From the forum post about pledging, list every cosmetic product whose name appears there, giving each name once in order of first appearance.

■ **SOURCE EXTRACT**
Start of Block

I agree with a lot of KSUViolet's and 33girl's comments (as i tend to). i think you went from ugly duckling to Heather Hottie and felt you earned yourself a place amongst Lipgloss and Mascara because that would be the easy thing to do - youre hot, so you pledge one of the hot houses and live the rest of your college life amongst the hotties.
BUT it seems like, deep down, the real Ggirl617 within, identified with Eyeliner, and maybe taking a bid and initiating there kinda takes your back to when you weren't so hot and confident. you say so yourself that "you care about what people think" and that many of your pledge class chose Eyeliner last. that has to play a big part in where you're at right now and the way youre telling this story - defensive, like you have something to prove, NOT honest and confident.
this assumes that you actually are hot, or were hot at some point. you could be a total ugmug and are seriously jaded.

End of Block

■ **DATASET RECORDS**
Start of Block

DFT results

According to DFT-PBEsol, YPdAuAg in I-4m2 (remark: without LO-TO splitting) has a highest zone-center phonon of 187 cm-1.

According to SevenNet-0 (machine-learned potential), In2GeTe6 in C2/c (remark: without LO-TO splitting) has a highest zone-center phonon of 194 cm-1.

At the DFT-PBEsol level, HfTiSi in P-62m (remark: without LO-TO splitting) shows a highest zone-center phonon of 444 cm-1.

According to DFT-PBEsol, ZnCo<sub>2</sub>Y<sub>3</sub> in P4/mmm, #123 (remark: without LO-TO splitting) has a highest zone-center phonon of 200 cm-1.

At the SevenNet-0 (machine-learned potential) level, LaO<sub>3</sub> in Cmcm, #63 (remark: without LO-TO splitting) shows a highest zone-center phonon of 1060 cm-1.

At the EAM (force field) level, Al<sub>4</sub>Co<sub>3</sub> in R-3m, #166 (remark: without LO-TO splitting) shows a highest zone-center phonon of 368 cm-1.

According to DFT-PBEsol, Cu<sub>3</sub>Pt<sub>4</sub>W in I4/mmm, #139 (remark: without LO-TO splitting) has a highest zone-center phonon of 213 cm-1.

At the PET-OMat-S (machine-learned potential) level, In4AlSb5 in I-4m2 (remark: without LO-TO splitting) shows a highest zone-center phonon of 291 cm-1.

At the SevenNet-0 (machine-learned potential) level, AlAgYLa in P4mm, #99 (remark: without LO-TO splitting) shows a highest zone-center phonon of 191 cm-1.

At the EAM (force field) level, Ta8W in I4/mmm (remark: without LO-TO splitting) shows a highest zone-center phonon of 160 cm-1.

According to DFT-PBEsol, ordered Ta<sub>0.5</sub>Nb<sub>0.5</sub>W<sub>0.5</sub>Mo<sub>0.5</sub> in F-43m, #216 (remark: without LO-TO splitting) has a highest zone-center phonon of 243 cm-1.

At the DFT-PBEsol level, Zn<sub>4</sub>RhZr<sub>5</sub> in P4/mmm, #123 (remark: without LO-TO splitting) shows a highest zone-center phonon of 215 cm-1.

According to PET-OMAD-S (machine-learned potential), InCuAg<sub>2</sub>S<sub>4</sub> in I-4, #82 (remark: without LO-TO splitting) has a highest zone-center phonon of 308 cm-1.

At the rVV10 level, MnNb2S6 in C2/m (remark: not the ground state; without LO-TO splitting) shows a highest zone-center phonon of 388 cm-1.

According to DFT-PBEsol, Ba4SbI5 in C2/m (remark: without LO-TO splitting) has a highest zone-center phonon of 115 cm-1.

At the DFT-PBEsol level, La3Rh4Ga2 in C2/m (remark: without LO-TO splitting) shows a highest zone-center phonon of 237 cm-1.

At the PET-MAD-S 1.6 (machine-learned potential) level, Al<sub>4</sub>PtRu<sub>3</sub> in R-3m, #166 (remark: without LO-TO splitting) shows a highest zone-center phonon of 345 cm-1.

At the DFT-PBEsol level, Al<sub>3</sub>Au<sub>2</sub>RhHf<sub>3</sub> in P-62m, #189 (remark: without LO-TO splitting) shows a highest zone-center phonon of 367 cm-1.

According to SevenNet-l3i5 (machine-learned potential), ordered Mg<sub>0.4</sub>Cd<sub>0.6</sub>S<sub>0.6</sub>Te<sub>0.4</sub> in R3m, #160 (remark: without LO-TO splitting) has a highest zone-center phonon of 324 cm-1.

According to PET-OMat-S (machine-learned potential), ZnNiCoTi in I-4m2, #119 (remark: without LO-TO splitting) has a highest zone-center phonon of 274 cm-1.

According to DFT-PBEsol, RaMg2S3 in Immm (remark: without LO-TO splitting) has a highest zone-center phonon of 339 cm-1.

According to MACE-MPA-0 (machine-learned potential), GaAlNSb in Cc (remark: without LO-TO splitting) has a highest zone-center phonon of 504 cm-1.

According to DFT-PBEsol, SnPdSe<sub>2</sub> in R-3m, #166 (remark: without LO-TO splitting) has a highest zone-center phonon of 149 cm-1.

According to DFT-r2SCAN, Sn<sub>3</sub>InAu<sub>6</sub> in Cmc2<sub>1</sub>, #36 (remark: without LO-TO splitting) has a highest zone-center phonon of 153 cm-1.

At the SevenNet-l3i5 (machine-learned potential) level, PdNi2Zn3 in P4/mmm (remark: without LO-TO splitting) shows a highest zone-center phonon of 229 cm-1.

According to PET-OMat-S (machine-learned potential), Al<sub>12</sub>Ru in Im-3, #204 (remark: without LO-TO splitting) has a highest zone-center phonon of 353 cm-1.

According to DFT-PBEsol, MgSrGe<sub>3</sub> in Cmcm, #63 (remark: without LO-TO splitting) has a highest zone-center phonon of 253 cm-1.

At the MACE-MPA-0 (machine-learned potential) level, Ni5Al in P-62m (remark: without LO-TO splitting) shows a highest zone-center phonon of 314 cm-1.

According to PET-MAD-S 1.6 (machine-learned potential), PbHg4Se5 in Imm2 (remark: without LO-TO splitting) has a highest zone-center phonon of 166 cm-1.

At the DFT-PBEsol level, GaIn<sub>5</sub>Y<sub>6</sub> in Cmmm, #65 (remark: without LO-TO splitting) shows a highest zone-center phonon of 183 cm-1.

At the DFT (LDA) level, Ge<sub>2</sub>Bi<sub>2</sub>Se<sub>5</sub> in P-3m1, #164 (remark: without LO-TO splitting) shows a highest zone-center phonon of 192 cm-1.

According to PET-OMat-S (machine-learned potential), Bi<sub>2</sub>Ca<sub>3</sub>NaH in Immm, #71 (remark: without LO-TO splitting) has a highest zone-center phonon of 831 cm-1.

End of Block

■ **SOLUTION TO THIS EXERCISE**
Lipgloss, Mascara, Eyeliner